On a second thought, I wouldn’t recommend disabling the higher data rates. Using lower data rates means using more air time, which in turn means more competition for air time with neighbor networks and worse user experience for both your and your neighbors’ networks. This considerations, however, might not apply to PtP links.
I’m not concerned bandwidth so much as the clients are reaching the speeds required for my network.
I’m mainly concerned with latency and overall jitter. I’m thinking the culprits are data-rate flapping and clients with low signal strength (>70dB). The subject of data-rates was brought up because I see this as the easiest fix.
I will post my latency and jitter over a two hour period during peak time along with client count and throughput at the AP.
It’s not really bad, just looking for ways to tweak and optimize.

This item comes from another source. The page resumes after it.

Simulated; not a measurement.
{"step": "Ru(cymene)(tmm)* → Ru(cyclo[C(C(CH3)2)CHCHC(CH3)CHCH])(tmm)* + H*", "abbreviations": {"tmm": "trimethylenemethane, C4H6", "cymene": "p-cymene, C10H14"}, "face": "Ru(0001)", "about": "Part of a network of reactions for the thermal atomic layer deposition of Ru on itself. The slab was cut from the crystal at rev-vdW-DF2's lattice (a = 2.711, c = 4.276 Å), and is 6.4 Å thick, with its lowest 50% of atoms held. In rev-vdW-DF2's tests of this slab with Cl, CO and an adatom, a finer k-mesh than the energies' moved an energy of adsorption by up to 0.01 eV (0.5%), a wider cell (where the site was the same) by 0.01 eV (0.6%), and more held layers by 0.07 eV (3.3%), where the percentages are of those energies' mean size.", "method": "Plane-wave PAW DFT in our DFT code. rev-vdW-DF2 made the structures and vibrations, from starts that learned potentials proposed, and r²SCAN+rVV10, optB88-vdW and RPBE are single points on those structures. optB88-vdW is close kin to rev-vdW-DF2, so their agreement shows little, and RPBE has no dispersion, so it binds large fragments too weakly. A star marks what is adsorbed. Each fragment is alone in its cell on a clean face, where a film that grows is crowded and rough. Energies are electronic, with no zero-point energy unless they say so. The slab is Ru100, with its lowest 50 atoms held, in a cell of 1.59 nm² by 25 Å, with a dipole correction. Its k-mesh is 2×2 shifted for structures and 3×3 shifted for energies, which are extrapolated from a Gaussian smearing of 0.2 eV. Each energy had a search for lower electronic states. rev-vdW-DF2's also tested for a magnet, and the other methods have spin only where it found one. Reactants and products are each at their lowest found, and apart, from runs that aren't among those timed here. For a metal complex that any cycle doses, a whole silane, H2, O2, O3 and N2O, that is only among the forms in which it lands from the gas. Free molecules and solids were relaxed in rev-vdW-DF2 too, in cells and meshes of their own, and each method has one cutoff for them and the slab. Atoms count as bonded within 1.22 times the sum of their covalent radii plus 0.1 Å, and hollows of different stacking aren't told apart.", "search": "The learned potential PET-MAD began 18 scans and 40 guesses with the bonds half made, and refined the lowest, which it also tried at 24 other places. Another learned potential climbed from 32 copies of the lowest tops. DFT tried 2 of the lowest paths, and a lower one may exist. Moves between sites and conformers are taken to be faster than the step. One calculator jumped between all these structures, which is the likely cause of any warning on its trajectory's energy.", "known_errors": ["Against 15 barriers of small molecules on Ru, Rh, Ir and NiAl, derived from measurements (three are those of functionals that match molecular beams, one of them RPBE), the mean absolute error was 0.41 eV (46% of the mean size) in rev-vdW-DF2, 0.50 (55%) in r²SCAN+rVV10, 0.35 (39%) in optB88-vdW and 0.16 (18%) in RPBE. On average rev-vdW-DF2 put the 7 from the gas 0.56 eV (77%) too low, the 5 splittings on the surface 0.29 eV (31%) too low and the 3 recombinations 0.28 eV (22%) too high. In rev-vdW-DF2, 29 differences between them of over 0.2 eV (0.87 on average) were 58% off, and 86% had the right sign. So rev-vdW-DF2 missed our pass mark (0.2 eV and 25%, with differences under 50% off and 85% right in sign). RPBE met it. Trends between faces are barely tested. No measured case had a halogen, a precursor or a large ligand, or was on Mo or a silicide.", "In all 26 whole reactions that were checked against tabulated enthalpies (of metal halides, carbonyls and RuO₄), all four methods put the way from the gaseous precursor to the film too far uphill, by a mean 1.6 to 1.9 eV a molecule (47% to 57% of the mean size). Their spread doesn't show this error, and how it's shared among the steps is unknown.", "A random 162 steps were searched again on PET-MAD alone, about three times as hard and from another seed. In rev-vdW-DF2 its top was over 0.1 eV lower (about 14% of a typical barrier) in 24, and that much higher in 11. Only 10 of the lower ones were converged saddles that lead to the products, and those were at most 0.5 eV lower.", "As a test of the program alone, VASP made r²SCAN+rVV10 single points on the same structures for 83 steps of smaller fragments without spin. Its barriers differed from our DFT code's by a mean 0.003 eV (0.5% of their mean size), and by at most 0.01."], "outcome": "The top is a saddle that was converged on DFT's forces, with a negative curvature along its mode. DFT relaxations from its two sides gave the structures before and after it.", "top_above_the_reactants_eV": {"rev-vdW-DF2": 0.2, "r²SCAN+rVV10": 0.18, "optB88-vdW": 0.29, "RPBE": 0.38, "range": "0.20 eV, 76% of their mean size (0.11 eV without RPBE)"}, "top_above_the_free_molecule_eV": {"rev-vdW-DF2": -1.6, "r²SCAN+rVV10": -2.1, "optB88-vdW": -1.45, "RPBE": 1.41, "range": "3.51 eV, 214% of their mean size (0.65 eV without RPBE)", "signs": "differ"}, "reaction_energy_eV": {"rev-vdW-DF2": -3.1, "r²SCAN+rVV10": -3.39, "optB88-vdW": -2.89, "RPBE": -2.24, "range": "1.15 eV, 40% of their mean size (0.50 eV without RPBE)", "signs": "agree"}, "rates": {"about": "By transition-state theory, at kT/h over the highest in free energy of the top and the two sides, with no tunnelling, diffusion or count of equivalent paths. Where two fragments meet, a constant is per site, and is to be multiplied by both coverages. The adsorbate's atoms vibrate harmonically on a rigid slab, with imaginary modes and those under 50 cm⁻¹ raised to that, which understates the entropy of what is loosely bound.", "°C": [200, 300, 400], "forward": {"rev-vdW-DF2_zero_point_change_to_the_top_eV": -0.12, "rev-vdW-DF2_prefactor_over_the_top_at_300_°C_per_s": "3.5e+12", "log10_rate_constant_per_s": {"rev-vdW-DF2": [11.6, 11.8, 12.0], "r²SCAN+rVV10": [11.9, 12.0, 12.2], "optB88-vdW": [10.7, 11.1, 11.3], "RPBE": [9.8, 10.3, 10.7], "range": [2.1, 1.7, 1.5], "range_without_RPBE": [1.2, 0.9, 0.9]}}, "backward": {"rev-vdW-DF2_zero_point_change_to_the_top_eV": 0.07, "rev-vdW-DF2_prefactor_over_the_top_at_300_°C_per_s": "3.4e+13", "log10_rate_constant_per_s": {"rev-vdW-DF2": [-22.4, -16.1, -11.6], "r²SCAN+rVV10": [-25.2, -18.4, -13.6], "optB88-vdW": [-21.2, -15.0, -10.8], "RPBE": [-15.1, -10.1, -6.5], "range": [10.1, 8.3, 7.1], "range_without_RPBE": [4.0, 3.4, 2.8]}}, "from_the_gas": {"about": "Of an ideal gas that is trapped at every collision, and then either leaves or takes this step, on 15 sites a nm².", "collisions_per_site_and_s_at_10_Pa": [4700.0, 4300.0, 4000.0], "log10_chance_per_collision": {"rev-vdW-DF2": [0.0, 0.0, 0.0], "r²SCAN+rVV10": [0.0, 0.0, 0.0], "optB88-vdW": [0.0, 0.0, 0.0], "RPBE": [-19.3, -16.9, -15.2], "range": [19.3, 16.9, 15.2], "range_without_RPBE": [0.0, 0.0, 0.0]}}}, "in_rev-vdW-DF2": {"apart": {"Ru(cymene)(tmm)*": "C to 1 Ru (×3); H to 1 Ru", "Ru(cyclo[C(C(CH3)2)CHCHC(CH3)CHCH])(tmm)*": "Ru to 4 Ru; C to 1 Ru (×8)", "H*": "H to 3 Ru"}, "along_the_path": {"before": {"eV_against_the_top_on_the_structures_mesh": -0.2, "parting_C22–H23_Å": 1.15, "bonded": "C to 1 Ru (×3); H to 1 Ru"}, "top": {"eV_against_the_top_on_the_structures_mesh": 0.0, "parting_C22–H23_Å": 1.44, "bonded": "C to 1 Ru (×4); H to 1 Ru"}, "after": {"eV_against_the_top_on_the_structures_mesh": -0.63, "parting_C22–H23_Å": 2.37, "bonded": "C to 1 Ru (×4); H to 3 Ru"}}, "at_the_top": {"bonds_to_the_slab_Å": {"C16–Ru(s)": [2.31], "C19–Ru(s)": [2.24], "C22–Ru(s)": [2.4], "H23–Ru(s)": [1.68], "C32–Ru(s)": [2.24]}, "own_bonds_Å": {"Ru1–C2": 2.16, "Ru1–C5": 2.03, "C2–C5": 1.44, "Ru1–C6": 2.16, "C5–C6": 1.44, "Ru1–C9": 2.19, "C5–C9": 1.44, "Ru1–C16": 2.3, "C12–C16": 1.52, "Ru1–C17": 2.22, "C16–C17": 1.46, "Ru1–C19": 2.33, "C17–C19": 1.46, "Ru1–C21": 2.35, "C19–C21": 1.47, "C21–C22": 1.49, "C22–C24": 1.53, "C22–C28": 1.53, "Ru1–C32": 2.33, "C21–C32": 1.47, "Ru1–C34": 2.23, "C16–C34": 1.46, "C32–C34": 1.46}, "bader_charge_e": -0.19, "bader_charges_e": {"Ru1": 0.67, "C2": -0.13, "C5": -0.07, "C6": -0.13, "C9": -0.14, "C12": 0.03, "C16": -0.14, "C17": -0.13, "C19": -0.19, "C21": -0.1, "C22": -0.05, "C24": 0.02, "C28": 0.02, "C32": -0.19, "C34": -0.14}, "work_function_eV": {"clean": 5.29, "with_it": 4.15}, "d_band_centre_of_the_bonded_atoms_when_clean_eV": -1.46, "largest_move_of_a_slab_atom_Å": 0.08, "wavenumbers_cm-1": "770i 38 49 55 76 84 102 114 134 154 173 176 199 228 232 236 249 280 283 305 345 356 369 372 387 410 412 432 441 463 471 482 566 571 601 642 724 735 749 752 764 766 788 853 854 861 880 893 910 919 924 932 933 976 987 997 1008 1013 1027 1032 1059 1095 1127 1130 1215 1217 1262 1276 1330 1331 1339 1340 1342 1359 1376 1384 1397 1413 1418 1426 1429 1437 1444 1445 1453 1848 2868 2896 2901 2924 2969 2971 2973 3004 3007 3023 3024 3027 3030 3032 3089 3094 3109 3110 3116", "structure_Å": "Ru1 0.00 0.00 4.08; C2 1.20 0.80 5.68; H3 1.25 1.89 5.69; H4 2.16 0.29 5.82; C5 0.00 0.14 6.10; C6 -1.21 0.81 5.67; H7 -1.24 1.90 5.68; H8 -2.17 0.31 5.81; C9 -0.01 -1.27 5.86; H10 -0.94 -1.83 6.02; H11 0.91 -1.84 6.02; C12 -0.02 2.94 2.85; H13 -0.02 2.99 3.96; H14 0.87 3.49 2.49; H15 -0.91 3.49 2.49; C16 -0.01 1.51 2.34; C17 -1.23 0.72 2.38; H18 -2.18 1.23 2.55; C19 -1.25 -0.74 2.25; H20 -2.17 -1.23 2.55; C21 0.01 -1.51 2.28; C22 0.01 -2.98 2.48; H23 0.02 -4.01 1.47; C24 -1.24 -3.52 3.17; H25 -2.16 -3.30 2.61; H26 -1.33 -3.10 4.18; H27 -1.19 -4.62 3.24; C28 1.28 -3.51 3.16; H29 1.37 -3.08 4.18; H30 1.23 -4.61 3.24; H31 2.19 -3.28 2.60; C32 1.25 -0.73 2.25; H33 2.18 -1.21 2.55; C34 1.22 0.73 2.36; H35 2.17 1.25 2.54; Ru(s) 0.00 1.65 0.04; Ru(s) -1.39 -0.71 0.02; Ru(s) 0.00 -3.07 0.08; Ru(s) 1.40 -0.71 0.02"}}, "notes": ["Ru(cymene)(tmm)* is taken as it lands from the gas, with no full bond from its Ru to the slab. A form with one may be much lower, and may be the one in which it lands on another face.", "Whatever has over nine atoms other than H is in a wider cell than the rest. Each energy is taken against its own cell's clean slab.", "In RPBE the reactant lies above the free molecule at this structure, so that method's rates here mean little."], "run_times": ["a search for a fragment's poses with the learned potential PET-MAD (135 atoms): 1,266 s on 16 vCPUs (AMD EPYC).", "a search for a step's saddles with the learned potential PET-MAD (135 atoms): 1,115 s on 16 vCPUs (AMD EPYC).", "rev-vdW-DF2 search for a saddle and its ends in our DFT code, with the learned potential PET-MAD choosing the steps (135 atoms): 1,841 s on 16 vCPUs (AMD EPYC).", "rev-vdW-DF2 relaxation of a slab in our DFT code (100 atoms): 82 s on 16 vCPUs (AMD EPYC).", "rev-vdW-DF2 single point on a slab in our DFT code, with a search for lower electronic states, 2 runs (100 atoms): 47 to 779 s each on 16 vCPUs (AMD EPYC).", "r²SCAN+rVV10 single point on a slab in our DFT code, with a search for lower electronic states, 2 runs (100 to 135 atoms): 266 to 516 s each on 16 vCPUs (AMD EPYC).", "optB88-vdW single point on a slab in our DFT code, with a search for lower electronic states, 2 runs (100 to 135 atoms): 78 to 186 s each on 16 vCPUs (AMD EPYC).", "RPBE single point on a slab in our DFT code, with a search for lower electronic states, 2 runs (100 to 135 atoms): 54 to 149 s each on 16 vCPUs (AMD EPYC).", "searches for saddles and their ends with a learned potential, and not DFT (135 atoms): 18 s on one shared H100.", "a run of our DFT code that needed more memory (135 atoms): 1,266 s on 16 vCPUs (AMD EPYC).", "rev-vdW-DF2 single point on a slab in our DFT code, with a search for lower electronic states (135 atoms): 544 s on 32 vCPUs (AMD EPYC).", "rev-vdW-DF2 force constants of an adsorbate by finite differences in our DFT code, 6 runs (135 atoms): 1,600 to 1,935 s each on 16 vCPUs (AMD EPYC)."]}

What I’m experiencing might be perfectly normal.
New question: What affect does lower data-rates have on the overall throughput performance of an PtMP access point (i.e. using just 24mbps and 36mbps rates without any MCS being selected)?

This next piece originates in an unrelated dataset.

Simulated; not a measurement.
{"formula": "BaLaI5", "space_group": "P2_1/m", "property": "Bader charges", "method": {"name": "r²SCAN+rVV10, with Bader's analysis of the density", "program": "our DFT code", "known_error": "In our tests on over 100 crystals, our DFT code's and VASP's mean charges of an element differed by 0.01 e in the median, and by about 0.3 e at most, in perchlorates, where our DFT code's match a calculation with all the electrons."}, "notes": ["Sites are numbered by element in the order of the structure's list, and are given only where an element's atoms differ by 0.05 e or more.", "A Bader charge is not an oxidation state: in a salt it's usually smaller, and in an alloy it also counts how the atoms share the space.", "Our own script averages the atoms' charges, and gives any maximum of the density on a bond between two like atoms of a non-metal or metalloid to those atoms.", "The values leave out spin–orbit coupling.", "The remaining notes are on the crystal's structure and ground state.", "The gap of a halide in r²SCAN+rVV10 is typically 25 to 35% too narrow, by our tests.", "With spin–orbit coupling a gap in r²SCAN+rVV10 is usually too narrow, so it needn't be nearer the real one than the gap without."], "caution": "The crystal's structure or ground state is in some doubt; see the notes after the results.", "values": {"mean_charges_e": {"Ba": 1.49, "La": 1.87, "I": -0.67}, "charges_of_unlike_sites_e": {"I1": -0.73, "I2": -0.64, "I3": -0.64, "I4": -0.66, "I5": -0.68}, "mean_basin_volumes_Å3": {"Ba": 28.7, "La": 23.2, "I": 50.0}}, "structure": {"cell": {"a": 8.715, "b": 4.788, "c": 14.81, "beta": 88.77}, "sites": [["Ba", "2e", 0.0552, 0.25, 0.1549], ["La", "2e", 0.5757, 0.25, 0.6516], ["I", "2e", 0.1767, 0.25, 0.9307], ["I", "2e", 0.3127, 0.25, 0.4869], ["I", "2e", 0.6519, 0.25, 0.2883], ["I", "2e", 0.6375, 0.25, 0.8612], ["I", "2e", 0.9437, 0.25, 0.6632]], "relaxed_in": "r²SCAN+rVV10", "starting_structure": "a calculated one from the Materials Project"}, "ground_state": {"method": "r²SCAN+rVV10", "program": "our DFT code", "energy_above_hull_meV_per_atom": 62, "magnetic_order": "none"}, "notes_on_the_results": {"notes": ["The basins leave out 2% of the cell, where the density is under 0.001 electrons per bohr³.", "The remaining notes are on the crystal's structure and ground state.", "The crystal's strongest bonds, judged by their lengths, formed layers before its relaxation, and now form a three-dimensional network.", "Another structure of this formula, one from the Materials Project in space group Cc, lies 28 meV per atom below the crystal."]}, "run_times": {"this_property": ["Our DFT code, r²SCAN+rVV10 single point with Bader charges (14 atoms, 72 k-points): 36 s on 16 vCPUs (Intel Xeon)."]}}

I ask because I recently came to the realization that if none of my end-points need more than 10mbps, then there is no need for a configuration that allows for connection higher than the intended speeds. This also keeps latency down; I like to use the analogy of “shifting gears” in a vehicle frequently.

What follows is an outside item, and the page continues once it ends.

aren't transition levels. The nearest atoms needn't all be bonded.", "host_band_edges_on_r²SCAN's_structure_with_the_mean_potentials_aligned": {"r²SCAN": {"valence_band_top_eV": 0.0, "conduction_band_bottom_eV": 1.8}, "HSE06": {"valence_band_top_eV": -0.92, "conduction_band_bottom_eV": 1.93}}, "host_static_permittivity_in_r²SCAN_principal_values": [9.6, 12.0, 12.0], "r²SCAN": {"moments_and_shares": "within VASP's atomic spheres", "nearest_atoms_of_the_replaced_atom_Å": {"O": [2.06, 2.06, 2.07, 2.07, 2.07, 2.07]}, "by_charge": {"+1": {"nearest_atoms_Å": {"O": [1.98, 1.98, 2.0, 2.0, 2.0, 2.0]}, "guest_off_its_site_Å": 0.0, "largest_move_of_a_host_atom_Å": 0.08, "the_cell's_moment_μB": 1, "moment_on_the_guest_μB": 0.27, "highest_filled_orbital": {"eV": -0.15, "percent_on_the_guest": 0}, "lowest_empty_orbital": {"eV": -0.09, "percent_on_the_guest": 32}}, "0": {"nearest_atoms_Å": {"O": [2.01, 2.01, 2.02, 2.02, 2.02, 2.02]}, "guest_off_its_site_Å": 0.0, "largest_move_of_a_host_atom_Å": 0.05, "the_cell's_moment_μB": 0, "highest_filled_orbital": {"eV": 0.07, "percent_on_the_guest": 37}, "lowest_empty_orbital": {"eV": 2.29, "percent_on_the_guest": 49}}}}, "HSE06": {"moments_and_shares": "Hirshfeld's and Voronoi's, in our DFT code", "nearest_atoms_of_the_replaced_atom_Å": {"O": [2.06, 2.06, 2.06, 2.06, 2.06, 2.06]}, "by_charge": {"+1": {"nearest_atoms_Å": {"O": [1.92, 1.92, 1.99, 1.99, 2.0, 2.0]}, "guest_off_its_site_Å": 0.0, "largest_move_of_a_host_atom_Å": 0.14, "the_cell's_moment_μB": 1, "moment_on_the_guest_μB": 0.3, "highest_filled_orbital": {"eV": -0.16, "percent_on_the_guest": 1}, "lowest_empty_orbital": {"eV": 0.96, "percent_on_the_guest": 27}}, "0": {"nearest_atoms_Å": {"O": [2.01, 2.01, 2.01, 2.01, 2.01, 2.01]}, "guest_off_its_site_Å": 0.0, "largest_move_of_a_host_atom_Å": 0.06, "the_cell's_moment_μB": 0, "highest_filled_orbital": {"eV": -0.09, "percent_on_the_guest": 24}, "lowest_empty_orbital": {"eV": 3.6, "percent_on_the_guest": 39}}, "-1": {"nearest_atoms_Å": {"O": [2.03, 2.03, 2.05, 2.05, 2.19, 2.19]}, "guest_off_its_site_Å": 0.0, "largest_move_of_a_host_atom_Å": 0.13, "the_cell's_moment_μB": 1, "moment_on_the_guest_μB": 0.64, "highest_filled_orbital": {"eV": 1.74, "percent_on_the_guest": 41}, "lowest_empty_orbital": {"eV": 3.95, "percent_on_the_guest": 26}}}}, "DD-RSH-CAM": {"moments_and_shares": "Hirshfeld's and Voronoi's, in our DFT code", "nearest_atoms_of_the_replaced_atom_Å": {"O": [2.06, 2.06, 2.06, 2.06, 2.07, 2.07]}, "by_charge": {"+2": {"nearest_atoms_Å": {"O": [1.93, 1.94, 1.98, 2.01, 2.01, 2.01]}, "guest_off_its_site_Å": 0.1, "largest_move_of_a_host_atom_Å": 0.17, "the_cell's_moment_μB": 2, "moment_on_the_guest_μB": 0.08, "highest_filled_orbital": {"eV": -0.2, "percent_on_the_guest": 0}, "lowest_empty_orbital": {"eV": 3.54, "percent_on_the_guest": 6}}, "+1": {"nearest_atoms_Å": {"O": [1.94, 2.0, 2.0, 2.0, 2.0, 2.0]}, "guest_off_its_site_Å": 0.08, "largest_move_of_a_host_atom_Å": 0.14, "the_cell's_moment_μB": 1, "moment_on_the_guest_μB": 0.04, "highest_filled_orbital": {"eV": -0.17, "percent_on_the_guest": 2}, "lowest_empty_orbital": {"eV": 3.76, "percent_on_the_guest": 4}}, "0": {"nearest_atoms_Å": {"O": [2.0, 2.0, 2.0, 2.0, 2.0, 2.01]}, "guest_off_its_site_Å": 0.0, "largest_move_of_a_host_atom_Å": 0.06, "the_cell's_moment_μB": 0, "highest_filled_orbital": {"eV": -0.13, "percent_on_the_guest": 0}, "lowest_empty_orbital": {"eV": 5.09, "percent_on_the_guest": 30}}, "-1": {"nearest_atoms_Å": {"O": [2.03, 2.03, 2.06, 2.06, 2.2, 2.2]}, "guest_off_its_site_Å": 0.0, "largest_move_of_a_host_atom_Å": 0.14, "the_cell's_moment_μB": 1, "moment_on_the_guest_μB": 0.7, "highest_filled_orbital": {"eV": 1.48, "percent_on_the_guest": 33}, "lowest_empty_orbital": {"eV": 5.33, "percent_on_the_guest": 12}}, "-2": {"nearest_atoms_Å": {"O": [2.18, 2.18, 2.21, 2.21, 2.21, 2.21]}, "guest_off_its_site_Å": 0.0, "largest_move_of_a_host_atom_Å": 0.15, "the_cell's_moment_μB": 2, "moment_on_the_guest_μB": 1.53, "highest_filled_orbital": {"eV": 1.63, "percent_on_the_guest": 37}, "lowest_empty_orbital": {"eV": 5.4, "percent_on_the_guest": 1}}}}}, "structure": {"host": {"relaxed_in": "r²SCAN", "relaxed_by": "our DFT code", "cell": {"a": 4.759, "c": 3.201}, "sites": [["Sn", "2a", 0, 0, 0], ["O", "4f", 0.3059, 0.3059, 0]], "starting_structure": "a measured one from the Crystallography Open Database"}, "defect_in_r²SCAN": {"supercell_vectors_Å": [[9.519, 0.0, 0.0], [0.0, 9.519, 0.0], [0.0, 0.0, 9.603]], "the_16_nearest_atoms_from_the_guest_by_charge_Å": {"+1": [["O", 1.4, 1.4, 0.0], ["O", -1.4, -1.4, 0.0], ["O", -0.9, 0.9, 1.55], ["O", 0.9, -0.9, -1.55], ["O", 0.9, -0.9, 1.55], ["O", -0.9, 0.9, -1.55], ["Sn", 0.0, 0.0, 3.2], ["Sn", 0.0, 0.0, -3.2], ["O", -1.45, 3.31, 0.0], ["O", 1.46, -3.31, 0.0], ["O", -3.31, 1.46, 0.0], ["O", 3.31, -1.46, 0.0], ["Sn", 2.37, 2.37, 1.61], ["Sn", -2.37, -2.37, 1.61], ["Sn", 2.37, 2.37, -1.62], ["Sn", -2.37, -2.37, -1.62]], "0": [["O", 1.42, 1.42, 0.0], ["O", -1.42, -1.43, 0.0], ["O", 0.9, -0.9, -1.56], ["O", -0.91, 0.9, 1.56], ["O", -0.91, 0.9, -1.56], ["O", 0.9, -0.9, 1.56], ["Sn", 0.0, 0.0, -3.19], ["Sn", 0.0, 0.0, 3.19], ["O", 1.46, -3.31, 0.0], ["O", -1.46, 3.31, 0.0], ["O", 3.31, -1.46, 0.0], ["O", -3.32, 1.46, 0.0], ["Sn", 2.36, 2.36, -1.6], ["Sn", 2.36, 2.36, 1.6], ["Sn", -2.36, -2.36, -1.6], ["Sn", -2.36, -2.36, 1.6]]}}}, "notes": {"on all the methods": ["Charges from +2 to −4 were calculated, in a supercell of 72 atoms whose images lie 9.5 Å apart. There, at one mean-value k-point, away from Γ, VASP relaxed 41 defect structures with PBEsol, and then, with r²SCAN, the best at each charge that the defect held. A relaxation stops, often at its first step in the second functional, once it is predicted to gain under 4 meV more in the first or 8 meV in the second, and that gain is counted. One that runs out of steps may have up to 50 meV left. The size correction (after Kumagai and Oba) uses a static permittivity of 9.6 to 12.0 by axis. Of the structures in PBEsol, 12 began from random distortions, at charges of +1, 0 and −1. Where PBEsol left other forms near the best there, the lowest few were relaxed in r²SCAN too. That stage found no clearly lower state that is counted.", "Each charge's spin was chosen at a k-point that splits degenerate levels, and in PBEsol unless another came close there, so a higher one may be the true one.", "Only the nearest neighbours are listed, so longer bonds may be left out.", "Every value leaves out spin–orbit coupling, which in r²SCAN hardly changes the host's gap.", "The host was relaxed with its symmetry kept. On a coarser k-mesh that both codes took, VASP's gap with the supercell's PAW files differs from our DFT code's in HSE06 by −0.016 eV (−0.5%), and in DD-RSH-CAM by −0.038 eV (−0.9%).", "DD-RSH-CAM's share of exact exchange comes from the electronic permittivity in r²SCAN, and wasn't made self-consistent. Fitted to the screening in the random-phase approximation on r²SCAN's bands, its inverse range is 1.46 Å⁻¹.", "The search can still miss a lower structure. In 91 settled defects of a random sample, twelve further random starting structures at each charge that they held lowered the least energy at some Fermi level by over 0.1 eV in 11, in r²SCAN's first supercell. The median of those falls was 0.4 eV (17% of the gap), and the largest 1.9 eV. One of them proved to be only scatter in the size correction, and at least one more didn't hold in the larger supercell. Counting unstable charges too, 27 of 424 states fell by over 0.1 eV. This record's values include no such further search.", "To scale any error here, 0.1 eV is 3.5% of this crystal's gap in HSE06. The tests and other runs of ours that the methods' notes cite mostly used earlier builds of the programs."], "on r²SCAN": ["Aligned by the mean electrostatic potential, HSE06's valence-band top lies 0.92 eV below r²SCAN's, and its conduction-band bottom 0.13 eV above r²SCAN's, whose gap is 1.80 eV with the supercell's settings. Unless it is said below, a deep level stays put while those edges move, so its depth changes by that edge's shift.", "With r²SCAN, VASP also relaxed the states that are stable or nearly so in a larger supercell, of 144 atoms whose images lie 13.5 Å apart, and corrected them likewise. That changed their energies by +0.01 eV at +1, +0.01 eV at 0 and +0.06 eV at −1. The results include those changes, while the structures and the relaxation that follows a capture are the first cell's. Any other charge takes the change of the nearest one that was repeated. Counting from the valence-band top, the first cell alone gave (+1/0) at 0.76 eV.", "No negative state was found to be stable in the gap (though the crossing (0/−1) lies only 0.28 eV inside the conduction band).", "At a charge of 0, it has 6 O at 2.02 Å, where Sn had 6 O at 2.06 Å. At a charge of +1, with one unpaired electron and 56% of the atoms' spin on one Pd and two O, it has 6 O at 1.98 to 2.00 Å, where Sn had 6 O at 2.06 Å.", "At a charge of +1 the defect can capture an electron from the conduction-band bottom, which frees 2.09 eV. The atoms then move, by 0.8 amu^½ Å in mass-weighted distance, and give 0.47 eV to phonons, so the emission peaks at 1.63 eV. Of that relaxation, 0.29 eV is the correction for the cell's size, mostly for the ions' polarisation beyond it. The motion and its forces are only those within the cell. By the forces that set off that motion, the phonons' mean energy is 72 meV, and so the Huang–Rhys factor is 6.5. That makes the band 0.43 eV wide at half its height in the cold, and 0.46 eV at 300 K. The two states' parabolas cross 1.4 eV up, which is the classical barrier to capture without light. Any error in HSE06's gap passes into these energies. Stiff modes rule the phonons' mean energy, so the Huang–Rhys factor is a lower bound. This isn't the light of a transition within Pd's own d or f shells, which wasn't calculated. In our tests of an earlier version of this method in GaN, emission peaks were 0.15 to 0.9 eV too low, or 4 to 26% of its gap.", "Where Pd has a partly filled d or f shell, its levels are less sure, since r²SCAN misplaces such a shell. At a charge of +2 a state with two unpaired electrons lay lowest in PBEsol, but had some of its charge in a band. So the one that was kept, with no unpaired electrons, may be an excited state, and that charge more stable than it seems.", "With the Fermi level at the valence-band top, the formation energy is 1.61 eV at a charge of +2 and 8.06 eV at −2. By these runs those charges are never stable, and in a larger cell the defect may not keep them.", "O₂ is taken as no richer than at 1000 K and 1 bar, and all else is at 0 K.", "The level (+1/0) lies inside r²SCAN's own valence band, and would leave the gap if it moved with that edge to HSE06's. HSE06 often makes so wide a gap too narrow, by a few tenths of an eV or, in the widest, by over 2 eV, so levels may lie further from one edge or both than is given, and one just inside the true gap may be missed. The edges' error also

However, my question is now, does this make the PtMP AP have less overall throughput (collectively with ~30 clients connected)?
If you limit the AP to lets say, MCS 1 which gives you 13Mbps @ 20MHz, this is the air rate you are going to be sharing with eveyone! 13Mbps for x amount of clients you have on the AP. Leave it at auto if you don’t know what you’re doing or limit it to the MCS rate which gives you the best overall CCQ. HereIi limit my APs to MCS 12 because it gives me the speed I need for my clients while keeping a good average CCQ.
By “Air rate I’m going to be sharing with every” do you mean in this scenario of 13Mbps that my max throughput (all clients combined) will be 13Mbps?
Here’s a better example:
Lets say I use a datarate/mcs configuration that allows for up to 24mbps. Can the AP pass traffic for 5 clients maxing out that rate (i.e. 24mbps*5=120mbps)? OR are you saying my overall throughput cap for the AP is now 24mbps?
In your scenario, 24Mbps / 5 = Shared bandwidth. in Wireless (802.11, NV2, Nstream, AIRMAX…) the AP is always sharing bandwidth. The actual AP data rate is the amount of available bandwitdh for everyone connected to it, simple as that!
Remember that we’re talking about air rate, the wi-fi protocol eats up almost half of the available bandwidth for it to work + other stuff you end up with half of the actual data rate.